One Equal World

Family of Gay Man Who Died Attempt to Evict His Partner of 55 Years

Posted on: October 26, 2016

An eviction notice. There is a calculator and a set of keys sitting on top of the notice.

Photo credit: Shutterstock

Bill Cornwell and Tom Doyle lived together in the West Village, NY for 55 years. That equates to more than half a century of committed life. They adopted a dog together and bought wedding rings after New York State ruled in favor of same-sex marriage in 2011. When Cornwell died, at 88, he left behind a will leaving the small apartment building he owned to his long-time partner. He thought he’d taken care of his love.

But a missing signature has ruined that. The will Cornwell left was only signed by one witness, and New York law requires two, so the building is going to Cornwall’s four nieces and nephews, who intend to sell the valued piece of property. It’s worth $7 million or more, due to its location. But to Doyle, it’s worth more. It’s the home he lived in and shared with his partner for all those years. Because of that, he has decided to contest the inheritance.

“I’m not so concerned about the money, I’m more concerned about a roof over my head for the rest of my life, and I wouldn’t have to be in a nursing home. As long as I am here, I have all the familiar surroundings. It’s almost as if Bill is still here,” said Mr. Doyle to the New York Times. His dispute with his partner’s family has gone to court.

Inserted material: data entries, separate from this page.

First-principles data

r2SCAN predicts that zirconium silicon tellurium oxide glass (Zr0.32Si0.17Te0.51O2) (remark: a learned potential made the glass) has a static dielectric constant ε0 of 14.9.

r2SCAN predicts that amorphous Nb48Al37La8Si7 oxide (remark: a learned potential made the glass) has a static dielectric constant ε0 of 15.6.

r2SCAN predicts that hafnium yttrium lanthanum aluminum oxide glass (Y/(Hf+Y+La+Al) = 0.37, La/(Hf+Y+La+Al) = 0.15, Al/(Hf+Y+La+Al) = 0.05) (remark: a learned potential made the glass) has a static dielectric constant ε0 of 20.0.

r2SCAN predicts that indium zinc germanium oxide glass (Zn/(In+Zn+Ge) = 0.4, Ge/(In+Zn+Ge) = 0.07) (remark: a learned potential made the glass) has a static dielectric constant ε0 of 15.3.

r2SCAN gives Si-Ti-O glass (cation ratio Si:Ti = 78:22) (remark: a learned potential made the glass) a static dielectric constant ε0 of 5.41.

r2SCAN gives amorphous Hf42La30Al28 oxide (remark: a learned potential made the glass) a static dielectric constant ε0 of 17.2.

r2SCAN predicts that tin germanium zinc indium oxide glass (Ge/(Sn+Ge+Zn+In) = 0.26, Zn/(Sn+Ge+Zn+In) = 0.25, In/(Sn+Ge+Zn+In) = 0.05) (remark: a learned potential made the glass) has a static dielectric constant ε0 of 12.9.

r2SCAN predicts that hafnium aluminum yttrium oxide glass (Al/(Hf+Al+Y) = 0.24, Y/(Hf+Al+Y) = 0.05) (remark: a learned potential made the glass) has a static dielectric constant ε0 of 17.8.

r2SCAN predicts that amorphous Hf80Si11Al9 oxide (remark: a learned potential made the glass) has a static dielectric constant ε0 of 15.6.

r2SCAN predicts that Ge–Si–Te glass (32 at.% Ge, 16 at.% Si and 52 at.% Te) (remark: a learned potential made the glass) has a static dielectric constant ε0 of 22.8.

r2SCAN predicts that Ge–Si–Te–Se glass (50 at.% Ge, 14 at.% Si, 15 at.% Te and 21 at.% Se) (remark: a learned potential made the glass) has a static dielectric constant ε0 of 18.7.

r2SCAN gives hafnium yttrium zirconium silicon oxide glass (Y/(Hf+Y+Zr+Si) = 0.21, Zr/(Hf+Y+Zr+Si) = 0.16, Si/(Hf+Y+Zr+Si) = 0.11) (remark: a learned potential made the glass) a static dielectric constant ε0 of 18.2.

r2SCAN predicts that SiAlON glass (34.7 at.% Si, 2.6 at.% Al, 41.4 at.% O and 21.3 at.% N) (remark: a learned potential made the glass) has a static dielectric constant ε0 of 5.49.

r2SCAN predicts that indium gallium aluminum oxide glass (In0.54Ga0.3Al0.16O1.5) (remark: a learned potential made the glass) has a static dielectric constant ε0 of 14.3.

r2SCAN gives zirconium tantalum titanium oxide glass (Ta/(Zr+Ta+Ti) = 0.27, Ti/(Zr+Ta+Ti) = 0.19) (remark: a learned potential made the glass) a static dielectric constant ε0 of 21.3.

r2SCAN predicts that tin aluminum gallium zinc oxide glass (Al/(Sn+Al+Ga+Zn) = 0.08, Ga/(Sn+Al+Ga+Zn) = 0.08, Zn/(Sn+Al+Ga+Zn) = 0.05) (remark: a learned potential made the glass) has a static dielectric constant ε0 of 13.7.

r2SCAN gives silicon aluminum lanthanum titanium oxide glass (Al/(Si+Al+La+Ti) = 0.3, La/(Si+Al+La+Ti) = 0.12, Ti/(Si+Al+La+Ti) = 0.05) (remark: a learned potential made the glass) a static dielectric constant ε0 of 7.61.

r2SCAN predicts that tin tungsten indium oxide glass (W/(Sn+W+In) = 0.15, In/(Sn+W+In) = 0.1) (remark: a learned potential made the glass) has a static dielectric constant ε0 of 15.4.

r2SCAN predicts that tantalum hafnium oxide glass (Hf/(Ta+Hf) = 0.36) (remark: a learned potential made the glass) has a static dielectric constant ε0 of 16.3.

r2SCAN predicts that amorphous Sn42In37Zn21 oxide (remark: a learned potential made the glass) has a static dielectric constant ε0 of 16.4.

r2SCAN predicts that gallium tin silicon zinc oxide glass (Sn/(Ga+Sn+Si+Zn) = 0.3, Si/(Ga+Sn+Si+Zn) = 0.22, Zn/(Ga+Sn+Si+Zn) = 0.11) (remark: a learned potential made the glass) has a static dielectric constant ε0 of 11.2.

r2SCAN gives amorphous Al50Hf33Y17 oxide (remark: a learned potential made the glass) a static dielectric constant ε0 of 14.3.

r2SCAN gives HfAlON glass (21.2 at.% Hf, 17.4 at.% Al, 47.3 at.% O and 14.1 at.% N) (remark: a learned potential made the glass) a static dielectric constant ε0 of 15.9.

r2SCAN gives amorphous Si76Al17Zr7 oxide (remark: a learned potential made the glass) a static dielectric constant ε0 of 4.63.

r2SCAN gives Al-Y-O glass (cation ratio Al:Y = 76:24) (remark: a learned potential made the glass) a static dielectric constant ε0 of 11.3.

r2SCAN gives tantalum yttrium silicon oxide glass (Y/(Ta+Y+Si) = 0.35, Si/(Ta+Y+Si) = 0.06) (remark: a learned potential made the glass) a static dielectric constant ε0 of 18.3.

r2SCAN gives tin zirconium indium oxide glass (Zr/(Sn+Zr+In) = 0.12, In/(Sn+Zr+In) = 0.08) (remark: a learned potential made the glass) a static dielectric constant ε0 of 15.2.

r2SCAN gives aluminum hafnium zirconium silicon oxide glass (Hf/(Al+Hf+Zr+Si) = 0.22, Zr/(Al+Hf+Zr+Si) = 0.21, Si/(Al+Hf+Zr+Si) = 0.16) (remark: a learned potential made the glass) a static dielectric constant ε0 of 12.5.

r2SCAN gives tin aluminum silicon indium oxide glass (Al/(Sn+Al+Si+In) = 0.19, Si/(Sn+Al+Si+In) = 0.19, In/(Sn+Al+Si+In) = 0.11) (remark: a learned potential made the glass) a static dielectric constant ε0 of 11.8.

r2SCAN predicts that SiYCaON glass (30 at.% Si, 6.1 at.% Y, 4.5 at.% Ca, 30.9 at.% O and 28.5 at.% N) (remark: a learned potential made the glass) has a static dielectric constant ε0 of 9.44.

r2SCAN predicts that silicon boron zirconium oxide glass (B/(Si+B+Zr) = 0.23, Zr/(Si+B+Zr) = 0.15) (remark: a learned potential made the glass) has a static dielectric constant ε0 of 5.39.

r2SCAN gives SiBON glass (22.5 at.% Si, 17.7 at.% B, 36.5 at.% O and 23.3 at.% N) (remark: a learned potential made the glass) a static dielectric constant ε0 of 4.64.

Calculated properties

F in an interstitial site at the interface between ScSi(010) and the Si(001) substrate (1.69·10¹⁴ at./cm²) was studied in r2SCAN (remark: the Fermi level reaches a band edge; an idealized interface; this method failed its lab check), where its shift of the electron barrier (doped less clean) equals 0.01 eV.

Within r2SCAN+rVV10 with HSE06 band edges, monoclinic SrBiO3(010) deposited on cubic TiNiSn(110) is found to have a valence offset (film less substrate) of -0.89 eV and a conduction offset (film less substrate) of -0.40 eV.

Within r2SCAN, the β-Ga2O3(001)/ScNiGa2 interface is found to have an interface energy of -0.23 J/m².

Within r2SCAN+rVV10, a film of cubic ZrO2(110) on fcc Ni(110) (remark: this method missed its lab check) is found to have a static permittivity of the film's bulk crystal along the normal of 37.8 and an electronic permittivity of the film's bulk crystal along the normal of 5.33.

Within r2SCAN+rVV10, a film of cubic LaMg(111) on trigonal BaMg2Sb2(0001) (remark: this method failed a lab check: work of separation) is found to have a work of separation of 1.55 J/m².

PtSc on top of amorphous ZrO2 was studied in r2SCAN (remark: a learned potential made the glass; this method failed a lab check: effective work function on HfO₂), where its effective work function equals 3.675 eV.

1L-PtS2 supported on Sb(01-12) was studied in r2SCAN+rVV10 with HSE06 band edges (remark: this method failed a lab check: a barrier's change between two contacts, against spectra), where its electron barrier equals 0.625 eV and its hole barrier equals 2.026 eV.

Within r2SCAN+rVV10, a film of hexagonal Ti2AlC(0001) on tetragonal Cu2CdSiTe4(103) (remark: this method failed a lab check: work of separation) is found to have a work of separation of 2.99 J/m².

β-Al1.5In0.5O3/β-Ga2O3 grown on β-Ga2O3(001) was studied in a dielectric-dependent hybrid + SOC, where its electron barrier from the first layer into the second equals -0.813 eV, its theoretical first layer's gap equals 6.107 eV and its theoretical second layer's gap equals 5.041 eV.

Within r2SCAN+rVV10, a film of tetragonal Zr3GeO8(001) on rock-salt NbN(100) (remark: this method missed its lab check) is found to have a static permittivity of the film's bulk crystal along the normal of 15.7 and an electronic permittivity of the film's bulk crystal along the normal of 4.56.

Within r2SCAN+rVV10 with HSE06 band edges, cubic CdS(111)A deposited on trigonal Ge2Sb2Te5(0001) is found to have a valence offset (film less substrate) of -0.80 eV and a conduction offset (film less substrate) of 0.98 eV.

Within r2SCAN+rVV10, P-4m2 InGaP2(100) [zincblende (110)] on Pnma GeSe(001) is found to have a work of separation of 0.72 J/m², a shortest distance across of 2.36 Å and an interface dipole of 0.46 eV.

Within r2SCAN, crystalline MoTaC2 on top of amorphous HfO2, with 4.5 O/nm² at the interface (remark: a learned potential made the glass; this method failed its lab check) is found to have an effective work function of 4.075 eV.

Within r2SCAN+rVV10, a film of δ-TaNi3(100) on hexagonal BeO(10-10) (remark: this method failed a lab check: work of separation) is found to have a work of separation of 1.64 J/m².

Within r2SCAN+rVV10 with HSE06 band edges, Im-3m Nb(100) on R-3 Y6WO12(01-12) (remark: this method failed a lab check: a barrier's change between two metals on one substrate) is found to have an electron barrier of 0.41 eV and a hole barrier of 4.00 eV.

Within r2SCAN+rVV10 with HSE06 band edges, 1L-GaTe supported on Co(10-10) (remark: this method failed a lab check: a barrier's change between two contacts, against spectra) is found to have an electron barrier of 0.632 eV and a hole barrier of 1.49 eV.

One of the two nieces suggests that the two men were “just friends” and that the oversight of the signature was deliberate, that her uncle never wanted to leave the house to his partner. The two nephews have sought a compromise wherein they guarantee that Doyle can stay in the apartment for a token rent for the next five years while the building is sold around him. The other niece is on Doyle’s side, and sought to transfer her share of the inheritance to him.

The core of Doyle’s lawsuit is an attempt to prove that the law should regard him and Cornwell as having been married despite them never signing a marriage certificate, which would render him the natural heir. Arthur Schartz, Mr. Doyle’s lawyer, says there is legal precedent for the argument.